Just to be clear, for patents that wouldn't be implemented by a baseband chip (such as the smiley input patent), the Qualcomm contract is a non-issue.
Patent infringement claims discussed today
Today's doubleheader hearing covered one Samsung lawsuit over a declared-essential 3G patent and one Apple lawsuit over a slide-to-unlock patent.
The Mannheim court will hand the decisions on February 17 (Apple's lawsuit) and March 2, 2012 (Samsung's lawsuit).
Both plaintiffs have some explaining to do if they want to prevail. The court is unconvinced of the breadth of the parties' understanding of the scope of their patents.
The problem with Samsung's EP1188269 on an "apparatus for encoding a transport format combination indicator for a communication system" is that it covers the "generation" of a code, or actually it appears to be more like a matrix of codes, but if Apple uses those numbers by reading them from a prepared table, that doesn't necessarily fall within the scope of the word "to generate". Samsung says it does, Apple denies it, and on this one the court appears to be on Apple's side. In my view, it would be bad precedent if the court allowed the monopolization of tables of numbers.

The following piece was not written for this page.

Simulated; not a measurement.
{"series": "Al(CH3CH(CH2)CH3)2(CH3CH(CH3)O)* (CH3CH(CH2)CH3 is isobutyl, C4H9), on the clean faces of conductors", "what_changes": "the face", "about": "These values are gathered from the members' own records, and the series may have further members that aren't given here. A pair of members is compared in the methods that have both. The methods disagree on it if two put it in opposite orders, each by more than any stated margin, and it's otherwise too close to tell if one is within that margin. Signs are counted likewise. A percentage is null where the mean size is within the margin. Agreement between methods doesn't show that they're right.", "quantities": [{"quantity": "the energy of Al(CH3CH(CH2)CH3)2(CH3CH(CH3)O)(g) → Al(CH3CH(CH2)CH3)2(CH3CH(CH3)O)*, in eV", "methods_and_checks": ["Plane-wave PAW DFT. rev-vdW-DF2 made the structures and vibrations, from starts that learned potentials proposed, and r²SCAN+rVV10, optB88-vdW and RPBE are single points on those structures. optB88-vdW is close kin to rev-vdW-DF2, so their agreement shows little, and RPBE has no dispersion, so it binds large fragments too weakly. A star marks what is adsorbed. Each fragment is alone in its cell on a clean face, where a film that grows is crowded and rough. Energies are electronic, with no zero-point energy unless they say so. Against 9 binding energies of H, O and small molecules on Ru, Rh and Ir, derived from measurements, the mean absolute error was 0.33 eV (29% of the mean size) in rev-vdW-DF2, 0.49 (43%) in r²SCAN+rVV10, 0.33 (29%) in optB88-vdW and 0.29 (25%) in RPBE. In rev-vdW-DF2, all of them were too strong. RPBE's error is mostly that of NH₃ and two alkanes, which it binds too weakly or not at all. In rev-vdW-DF2, 7 differences between them of over 0.2 eV (0.61 on average) were 25% off, and 100% had the right sign. So rev-vdW-DF2 missed our pass mark (0.2 eV and 25%, with differences under 50% off and 85% right in sign). Trends between faces are barely tested. No measured case had a halogen, a precursor or a large ligand, or was on Mo or a compound. In all 26 whole reactions that were checked against tabulated enthalpies (of metal halides, carbonyls and RuO₄), all four methods put the way from the gaseous precursor to the film too far uphill, by a mean 1.6 to 1.9 eV a molecule (47% to 57% of the mean size). Their spread doesn't show this error, and how it's shared among the steps is unknown."], "members": [{"member": "Al₃Ti(110)", "note": "In DFT 1 of its 4 starts didn't stay whole, and the lowest of those became Al(CH3CH(CH2)CH3)(CH3CH(CH3)O)* + CH3CH(CH2)CH3*, so this minimum may be a high and short-lived one, whose energy is no guide to how strongly the face binds it.", "rev-vdW-DF2": -1.99, "r²SCAN+rVV10": -2.08, "optB88-vdW": -2.11, "RPBE": -0.31}, {"member": "γ-TiAl(110)", "note": "In DFT 2 of its 4 starts didn't stay whole, and the lowest of those became Al(CH3CH(CH2)CH3)(CH3CH(CH3)O)* + CH3CH(CH2)CH3*, so this minimum may be a high and short-lived one, whose energy is no guide to how strongly the face binds it.", "rev-vdW-DF2": -2.06, "r²SCAN+rVV10": -2.27, "optB88-vdW": -2.16, "RPBE": -0.29}], "agreement": {"margin": 0.05, "all methods but RPBE": {"on_each_member's_sign": {"agree": 2, "disagree": 0}, "on_each_pair's_order": {"agree": 0, "disagree": 0, "too_close_to_tell": 1}}, "all methods": {"on_each_member's_sign": {"agree": 2, "disagree": 0}, "on_each_pair's_order": {"agree": 0, "disagree": 0, "too_close_to_tell": 1}}, "r²SCAN+rVV10 against rev-vdW-DF2": {"on_each_member's_sign": {"agree": 2, "disagree": 0}, "on_each_pair's_order": {"agree": 1, "disagree": 0}, "mean_difference": -0.15, "mean_absolute_difference_as_percent_of_the_mean_size": 7.4, "mean_absolute_difference_in_changes_between_members_as_percent_of_their_mean_size": 171.4}, "optB88-vdW against rev-vdW-DF2": {"on_each_member's_sign": {"agree": 2, "disagree": 0}, "on_each_pair's_order": {"agree": 0, "disagree": 0, "too_close_to_tell": 1}, "mean_difference": -0.11, "mean_absolute_difference_as_percent_of_the_mean_size": 5.4, "mean_absolute_difference_in_changes_between_members_as_percent_of_their_mean_size": 28.6}, "RPBE against rev-vdW-DF2": {"on_each_member's_sign": {"agree": 2, "disagree": 0}, "on_each_pair's_order": {"agree": 0, "disagree": 0, "too_close_to_tell": 1}, "mean_difference": 1.73, "mean_absolute_difference_as_percent_of_the_mean_size": 85.2, "mean_absolute_difference_in_changes_between_members_as_percent_of_their_mean_size": 128.6}}}]}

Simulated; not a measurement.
{"formula": "Pd6Ag5S", "space_group": "Immm", "property": "relaxed structure and formation energy", "method": {"name": "r²SCAN", "program": "dft", "known_error": "On alloys and other crystals with few anions or none in our tests, it missed measured formation enthalpies by 0.05 eV per atom and volumes by 1.5% on average. Its competing phases and elements may have used any of our builds. Put on one zero, their energies agreed within 0.13 meV per atom in nine of ten, but about one magnetic run in fifty ended in another state."}, "notes": ["The hull is built from a list of measured and predicted phases of these elements, in the same method. Most of those were relaxed by a learned potential and then loosely by DFT, which in a few left the potential's cell as it was.", "In our tests the cohesive energies of 22 transition metals missed by 0.4 eV per atom on average, and a compound carries its elements' errors in proportion.", "The states at the Fermi level are averaged over about 0.1 eV.", "A label such as Pd1 counts that element's sites, in the structure's order.", "The formation energy is relative to fcc Pd (ferromagnetic in r²SCAN, unlike the real metal; the moments lower that metal by about 10 meV per Pd atom), fcc Ag and orthorhombic S₈.", "Our list of phases has no other structure of this formula, so none was compared."], "structure": {"cell": {"a": 4.377, "b": 6.941, "c": 12.532}, "sites": [["Pd", "4g", 0, 0.2972, 0], ["Pd", "8l", 0, 0.2151, 0.3501], ["Ag", "2b", 0, 0.5, 0.5], ["Ag", "4i", 0, 0, 0.1525], ["Ag", "4j", 0.5, 0, 0.2975], ["S", "2c", 0.5, 0.5, 0]], "relaxed_in": "r²SCAN", "before_relaxation": {"source": "a guess, made by putting other elements into a known structure and scaling its cell", "space_group": "Immm", "cell": {"a": 4.255, "b": 7.263, "c": 12.526}, "sites": [["Pd", "4g", 0, 0.2741, 0], ["Pd", "8l", 0, 0.235, 0.3393], ["Ag", "2b", 0, 0.5, 0.5], ["Ag", "4i", 0, 0, 0.1583], ["Ag", "4j", 0.5, 0, 0.3116], ["S", "2c", 0.5, 0.5, 0]]}}, "values": {"formation_energy_eV_per_atom": -0.098, "energy_above_hull_meV_per_atom": 48, "cohesive_energy_eV_per_atom": 3.59, "band_gap_eV": 0.0, "states_at_fermi_level_per_eV_per_atom": 0.33, "unenhanced_sommerfeld_coefficient_mJ_per_K2_per_mol_of_atoms": 0.79, "density_g_per_cm3": 10.55, "volume_Å3_per_atom": 15.86, "magnetic_order": "none", "dimensions_of_bonding": 3, "is_polar": false, "nearest_neighbours_Å": {"Pd–S": 2.4, "Pd–Ag": 2.71}, "neighbours": {"Pd1": "2 S at 2.60 Å, 6 Ag (2 at 2.81, 2 at 2.90 and 2 at 3.01 Å) and 5 Pd (1 at 2.82 and 4 at 2.89 Å)", "Pd2": "1 S at 2.40 Å, 7 Ag at 2.71 to 2.95 Å and 3 Pd (2 at 2.89 and 1 at 2.99 Å)", "Ag1": "8 Pd (4 at 2.73 and 4 at 3.01 Å) and 4 Ag at 2.91 Å [cuboctahedron]", "Ag2": "8 Pd (2 at 2.81, 2 at 2.89 and 4 at 2.95 Å) and 4 Ag (2 at 2.84 and 2 at 2.91 Å) [distorted cuboctahedron]", "Ag3": "8 Pd (2 at 2.71, 4 at 2.73 and 2 at 2.90 Å) and 2 Ag at 2.84 Å", "S": "8 Pd (4 at 2.40 and 4 at 2.60 Å) [SPd₈ cube]"}, "lowest_mixture_of_other_formulas": [{"formula": "Pd4Ag5", "space_group": "C2/m", "share_of_atoms": 0.536, "formation_energy_eV_per_atom": -0.076, "structure_is_from": "Alexandria"}, {"formula": "Pd3AgS", "space_group": "Pa-3", "share_of_atoms": 0.417, "formation_energy_eV_per_atom": -0.244, "structure_is_by_analogy": true}, {"formula": "PdAg3", "space_group": "P4/mmm", "share_of_atoms": 0.048, "formation_energy_eV_per_atom": -0.075, "structure_is_by_analogy": true}], "energy_above_that_mixture_meV_per_atom": 48}, "notes_on_the_results": {"notes": ["DFT reaches this structure both by itself and after a learned potential has taken the relaxation's first steps. No distortion of lower symmetry was looked for, except any that an order of spins or orbitals brings, so the crystal may be unstable against one.", "No lower state came from starting with parallel spins."]}, "run_times": {"relaxation_and_ground_state": ["The learned potential PET-MAD, first guess at the structure, which DFT may not use (12 atoms): 13 s on 4 vCPUs (AMD EPYC).", "r²SCAN single point, 5 runs (12 atoms): from 16 s (192 k-points, light settings) to 34 s (192 k-points, spin-polarised, light settings) on 4 vCPUs (Intel Xeon), summing to 2.3 min.", "r²SCAN single point (12 atoms, 480 k-points): 15 s on 16 vCPUs (Intel Xeon).", "r²SCAN relaxation, 2 runs (12 atoms): 7 s (192 k-points, 5 steps) and 10 s (480 k-points, 4 steps) on 16 vCPUs (AMD EPYC).", "r²SCAN relaxation (12 atoms, 96 k-points, 5 steps): 40 s on 4 vCPUs (Intel Xeon).", "r²SCAN single point with band energies (12 atoms, 240 k-points, bands at 193 k-points): 10 s on 16 vCPUs (AMD EPYC).", "Together these used 24 vCPU-minutes."]}}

The U.S. equivalent of that patent, U.S. Patent No. 7,706,348, was asserted by Samsung in an ITC complaint against Apple (the investigation is ongoing) and in a companion (mirror) lawsuit in Delaware. It will be interesting to see how the term "to generate" will be construed on both sides of the Atlantic.
But Apple's slide-to-unlock patent -- EP1964022 on "unlocking a device by performing gestures on an unlock image" -- may also be less broad than Apple argues, and as a result, Samsung might steer clear of infringement. It appears that Samsung's engineers and user interface designers got help from their lawyers, or from patent engineers, to figure out ways to implement the slide-to-unlock feature with a sliding image in ways that may be just outside the scope of the claims of that patent.
The issue here is that the patent covers the concept of moving (by way of a sliding movement) an imagine along a pre-defined, displayed path. Judge Voß said that the common understanding of a path is not just a starting point and an end point, but really a depiction of the way from A to B.
While I agree with the judge that a trail map would show more than just a starting point and a destination (he used a mountain summit as an example), the size of a touchscreen is such that a start point and an end path really are all that even the most obtuse user would need to know to figure out a way from A to B.
We'll see what comes out of this. Apple lost a bid for a preliminary injunction in the Netherlands with respect to this European patent, which a Dutch judge deemed to be likely invalid. Samsung presented the same prior art in Mannheim, but German courts interrupt infringement proceedings only if there's a high probability of a patent being invalidated, and this means that only prior art that actually anticipated an invention ahead of its priority date is relevant. German courts don't want to address obviousness issues (in this case, the question would be whether the slide-to-unlock patent is obvious over the combination of two prior art contentions) during an infringement proceeding. That's favorable to patent holders, but it won't help Apple unless it can prove an actual infringement. The outcome could be that one or two slide-to-unlock implementations found in certain Samsung products will be deemed infringing while others won't. In that case, Samsung could easily modify its operating software accordingly (while the process would likely continue with an appeal by Apple).
Apple is also using the slide-to-unlock patent in U.S. lawsuits.